> [PROBLEM REQUIREMENTS]: Your response needs to be the data below, retyped exactly.

-------- RECORDED DATA

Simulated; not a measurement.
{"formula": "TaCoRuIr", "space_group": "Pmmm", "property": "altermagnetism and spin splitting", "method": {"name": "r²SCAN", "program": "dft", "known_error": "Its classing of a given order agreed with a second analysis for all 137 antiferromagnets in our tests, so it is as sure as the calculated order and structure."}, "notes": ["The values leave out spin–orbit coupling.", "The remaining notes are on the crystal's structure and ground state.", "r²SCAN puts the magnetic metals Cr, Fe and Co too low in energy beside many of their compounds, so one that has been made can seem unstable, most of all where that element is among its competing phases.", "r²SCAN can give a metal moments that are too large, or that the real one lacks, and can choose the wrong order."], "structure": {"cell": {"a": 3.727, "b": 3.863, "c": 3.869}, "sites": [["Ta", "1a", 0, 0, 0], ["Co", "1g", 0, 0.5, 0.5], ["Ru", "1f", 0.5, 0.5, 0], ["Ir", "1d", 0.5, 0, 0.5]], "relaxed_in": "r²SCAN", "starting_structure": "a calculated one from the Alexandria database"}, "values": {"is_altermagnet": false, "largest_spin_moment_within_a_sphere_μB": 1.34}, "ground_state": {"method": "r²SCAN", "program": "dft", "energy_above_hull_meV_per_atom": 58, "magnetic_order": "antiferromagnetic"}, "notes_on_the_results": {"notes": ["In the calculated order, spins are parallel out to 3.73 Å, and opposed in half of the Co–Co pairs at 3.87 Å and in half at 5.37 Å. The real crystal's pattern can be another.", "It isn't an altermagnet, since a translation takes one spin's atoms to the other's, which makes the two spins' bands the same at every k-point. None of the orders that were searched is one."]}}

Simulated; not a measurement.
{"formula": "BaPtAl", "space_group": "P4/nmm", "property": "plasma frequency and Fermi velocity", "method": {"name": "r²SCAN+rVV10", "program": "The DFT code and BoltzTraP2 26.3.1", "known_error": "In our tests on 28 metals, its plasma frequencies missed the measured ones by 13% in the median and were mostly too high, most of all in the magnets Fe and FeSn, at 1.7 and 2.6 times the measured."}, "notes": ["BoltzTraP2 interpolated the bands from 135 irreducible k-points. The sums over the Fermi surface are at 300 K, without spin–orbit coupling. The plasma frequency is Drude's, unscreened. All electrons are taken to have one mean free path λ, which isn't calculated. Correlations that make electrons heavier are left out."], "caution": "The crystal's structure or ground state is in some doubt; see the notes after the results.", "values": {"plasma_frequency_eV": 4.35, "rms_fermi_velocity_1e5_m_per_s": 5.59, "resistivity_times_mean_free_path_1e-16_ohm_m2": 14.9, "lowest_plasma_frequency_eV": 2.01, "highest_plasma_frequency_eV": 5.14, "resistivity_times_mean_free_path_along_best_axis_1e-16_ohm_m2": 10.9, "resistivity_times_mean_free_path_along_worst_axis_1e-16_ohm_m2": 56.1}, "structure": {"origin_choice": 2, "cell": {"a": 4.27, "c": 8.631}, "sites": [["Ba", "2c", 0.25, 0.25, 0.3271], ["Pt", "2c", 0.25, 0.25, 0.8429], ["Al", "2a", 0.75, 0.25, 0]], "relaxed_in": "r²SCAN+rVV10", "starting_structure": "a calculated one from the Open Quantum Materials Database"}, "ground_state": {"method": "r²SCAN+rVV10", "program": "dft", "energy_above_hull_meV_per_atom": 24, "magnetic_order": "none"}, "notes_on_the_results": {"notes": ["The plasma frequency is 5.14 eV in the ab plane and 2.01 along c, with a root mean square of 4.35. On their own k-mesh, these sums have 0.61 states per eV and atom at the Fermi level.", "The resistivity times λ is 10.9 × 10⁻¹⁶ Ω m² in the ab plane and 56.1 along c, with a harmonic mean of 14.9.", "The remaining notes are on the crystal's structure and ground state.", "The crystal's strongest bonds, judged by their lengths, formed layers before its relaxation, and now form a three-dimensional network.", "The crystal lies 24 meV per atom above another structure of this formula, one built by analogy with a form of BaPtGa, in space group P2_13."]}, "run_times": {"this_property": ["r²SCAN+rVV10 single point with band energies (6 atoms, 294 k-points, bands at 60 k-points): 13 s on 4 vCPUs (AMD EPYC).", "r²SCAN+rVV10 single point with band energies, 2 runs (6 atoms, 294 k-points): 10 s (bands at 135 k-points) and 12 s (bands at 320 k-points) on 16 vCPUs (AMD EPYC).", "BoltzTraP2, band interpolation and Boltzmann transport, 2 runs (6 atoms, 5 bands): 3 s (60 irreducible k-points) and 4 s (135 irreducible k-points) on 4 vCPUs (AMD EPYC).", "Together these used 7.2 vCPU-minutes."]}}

----------------

> [REPLY TO THE TASK]:
Simulated; not a measurement.
{"formula": "TaCoRuIr", "space_group": "Pmmm", "property": "altermagnetism and spin splitting", "method": {"name": "r²SCAN", "program": "dft", "known_error": "Its classing of a given order agreed with a second analysis for all 137 antiferromagnets in our tests, so it is as sure as the calculated order and structure."}, "notes": ["The values leave out spin–orbit coupling.", "The remaining notes are on the crystal's structure and ground state.", "r²SCAN puts the magnetic metals Cr, Fe and Co too low in energy beside many of their compounds, so one that has been made can seem unstable, most of all where that element is among its competing phases.", "r²SCAN can give a metal moments that are too large, or that the real one lacks, and can choose the wrong order."], "structure": {"cell": {"a": 3.727, "b": 3.863, "c": 3.869}, "sites": [["Ta", "1a", 0, 0, 0], ["Co", "1g", 0, 0.5, 0.5], ["Ru", "1f", 0.5, 0.5, 0], ["Ir", "1d", 0.5, 0, 0.5]], "relaxed_in": "r²SCAN", "starting_structure": "a calculated one from the Alexandria database"}, "values": {"is_altermagnet": false, "largest_spin_moment_within_a_sphere_μB": 1.34}, "ground_state": {"method": "r²SCAN", "program": "dft", "energy_above_hull_meV_per_atom": 58, "magnetic_order": "antiferromagnetic"}, "notes_on_the_results": {"notes": ["In the calculated order, spins are parallel out to 3.73 Å, and opposed in half of the Co–Co pairs at 3.87 Å and in half at 5.37 Å. The real crystal's pattern can be another.", "It isn't an altermagnet, since a translation takes one spin's atoms to the other's, which makes the two spins' bands the same at every k-point. None of the orders that were searched is one."]}}

Simulated; not a measurement.
{"formula": "BaPtAl", "space_group": "P4/nmm", "property": "plasma frequency and Fermi velocity", "method": {"name": "r²SCAN+rVV10", "program": "The DFT code and BoltzTraP2 26.3.1", "known_error": "In our tests on 28 metals, its plasma frequencies missed the measured ones by 13% in the median and were mostly too high, most of all in the magnets Fe and FeSn, at 1.7 and 2.6 times the measured."}, "notes": ["BoltzTraP2 interpolated the bands from 135 irreducible k-points. The sums over the Fermi surface are at 300 K, without spin–orbit coupling. The plasma frequency is Drude's, unscreened. All electrons are taken to have one mean free path λ, which isn't calculated. Correlations that make electrons heavier are left out."], "caution": "The crystal's structure or ground state is in some doubt; see the notes after the results.", "values": {"plasma_frequency_eV": 4.35, "rms_fermi_velocity_1e5_m_per_s": 5.59, "resistivity_times_mean_free_path_1e-16_ohm_m2": 14.9, "lowest_plasma_frequency_eV": 2.01, "highest_plasma_frequency_eV": 5.14, "resistivity_times_mean_free_path_along_best_axis_1e-16_ohm_m2": 10.9, "resistivity_times_mean_free_path_along_worst_axis_1e-16_ohm_m2": 56.1}, "structure": {"origin_choice": 2, "cell": {"a": 4.27, "c": 8.631}, "sites": [["Ba", "2c", 0.25, 0.25, 0.3271], ["Pt", "2c", 0.25, 0.25, 0.8429], ["Al", "2a", 0.75, 0.25, 0]], "relaxed_in": "r²SCAN+rVV10", "starting_structure": "a calculated one from the Open Quantum Materials Database"}, "ground_state": {"method": "r²SCAN+rVV10", "program": "dft", "energy_above_hull_meV_per_atom": 24, "magnetic_order": "none"}, "notes_on_the_results": {"notes": ["The plasma frequency is 5.14 eV in the ab plane and 2.01 along c, with a root mean square of 4.35. On their own k-mesh, these sums have 0.61 states per eV and atom at the Fermi level.", "The resistivity times λ is 10.9 × 10⁻¹⁶ Ω m² in the ab plane and 56.1 along c, with a harmonic mean of 14.9.", "The remaining notes are on the crystal's structure and ground state.", "The crystal's strongest bonds, judged by their lengths, formed layers before its relaxation, and now form a three-dimensional network.", "The crystal lies 24 meV per atom above another structure of this formula, one built by analogy with a form of BaPtGa, in space group P2_13."]}, "run_times": {"this_property": ["r²SCAN+rVV10 single point with band energies (6 atoms, 294 k-points, bands at 60 k-points): 13 s on 4 vCPUs (AMD EPYC).", "r²SCAN+rVV10 single point with band energies, 2 runs (6 atoms, 294 k-points): 10 s (bands at 135 k-points) and 12 s (bands at 320 k-points) on 16 vCPUs (AMD EPYC).", "BoltzTraP2, band interpolation and Boltzmann transport, 2 runs (6 atoms, 5 bands): 3 s (60 irreducible k-points) and 4 s (135 irreducible k-points) on 4 vCPUs (AMD EPYC).", "Together these used 7.2 vCPU-minutes."]}}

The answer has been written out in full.